I opened another set of boxes today. One seems almost exclusively filled with small cement cats. As well there was an illuminated medieval letters colouring book from when I was four, a purple glass pyramid, and a dinosaur tooth. At the bottom, under the cats, I found a pocket size journal filled with someone else’s handwriting. None of these items are likely to be particularly odd on their own but taken as a whole, they’re making me laugh at myself. There were letters in another box, to myself from when I was in grade ten. “Are you even there to read this?” This is getting to be too interesting. I’m stalling trying to read all the papers I’m finding. At this rate I’m never going to get to inspecting the plastic champagne flute full of rare earth magnets and pieces of twisted silver solder or the instruction pamphlet for the pyramid, let alone drag another box into the room from under the livingroom table.

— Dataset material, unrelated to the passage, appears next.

Simulation summary

* orthorhombic antipolar Hf0.25Zr0.75O2 (space group No. 61, Pbca) containing cerium on 3.12% of its cation sites, stress-free, one quasi-random Zr24Hf7CeO64 cell: PBEsol (remark: not checked against measurements) energy relative to the polar orthorhombic Pca2_1 phase -11.2 meV per formula unit
* B3 (zinc blende) AlN substitutionally doped with 8.33 cation% Mg and 8.33 anion% O, stress-free, one quasi-random Al44Mg4N44O4 cell: r2SCAN+rVV10 effective CN of Al 4.0, mean interatomic distance from Al to its bonded neighbors 1.886 Å, effective CN of Mg 4.0, mean interatomic distance from Mg to its bonded neighbors 2.020 Å, effective CN of N 4.0, mean interatomic distance from N to its bonded neighbors 1.891 Å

The second box I chose was entirely filled with fragiles secured in plastic bubble wrap. One bulky parcel unwrapped to reveal a clear glass christmas jar with a decorated tree enameled on. Inside it was half full of marbles and half full of ribbons with a few amethysts I’d carved with runes filled in with gold tossed in for safe keeping. It brought to mind Sunday, when Matthew had told me stories to keep me awake to combat my possible concussion. I looked at him through dangerously drowsy eyes and asked him to tell me about his childhood, tell me something I didn’t know. He replied by he recounting his most epic battle of marbles. It ended in a three way defeat, all contestants with bruised and broken fingers. He promised to teach me how to play. When he came over this evening, I had already hidden the jar aside behind a musical wind up clock and underneath a silk scarf patterned with the heavens that I found in the graveyard when I was fifteen. Other people had arrived and were arriving, filling up the livingroom in preparation for movies, but I took him into my room and closed the door. “Sit on the bed, darling, close your eyes and cup both of your hands in front of you. No, wait, we should put something in your lap to catch anything that falls.” He said I was making him nervous and I replied by telling him to leave enough room for me to sit with him as I draped a black skirt over his lap. “Close your eyes, no peeking.” I can’t imagine what the glass jar behind my back might have sounded like. Something clattering and hollow sharp. When the cold globules of glass began to rattle from the jar, pouring into his hands, I told him to open his eyes. It was a look of wonder. “These are oilies,” he exclaimed, and began joyfully rattling off the names of the different sorts that I had spilled into his hands to overflowing. Galaxies and speckles, cat’s eyes and champagne.
They were forgotten on my bedside table, wrapped in pale grey silk, but I know I made him happy.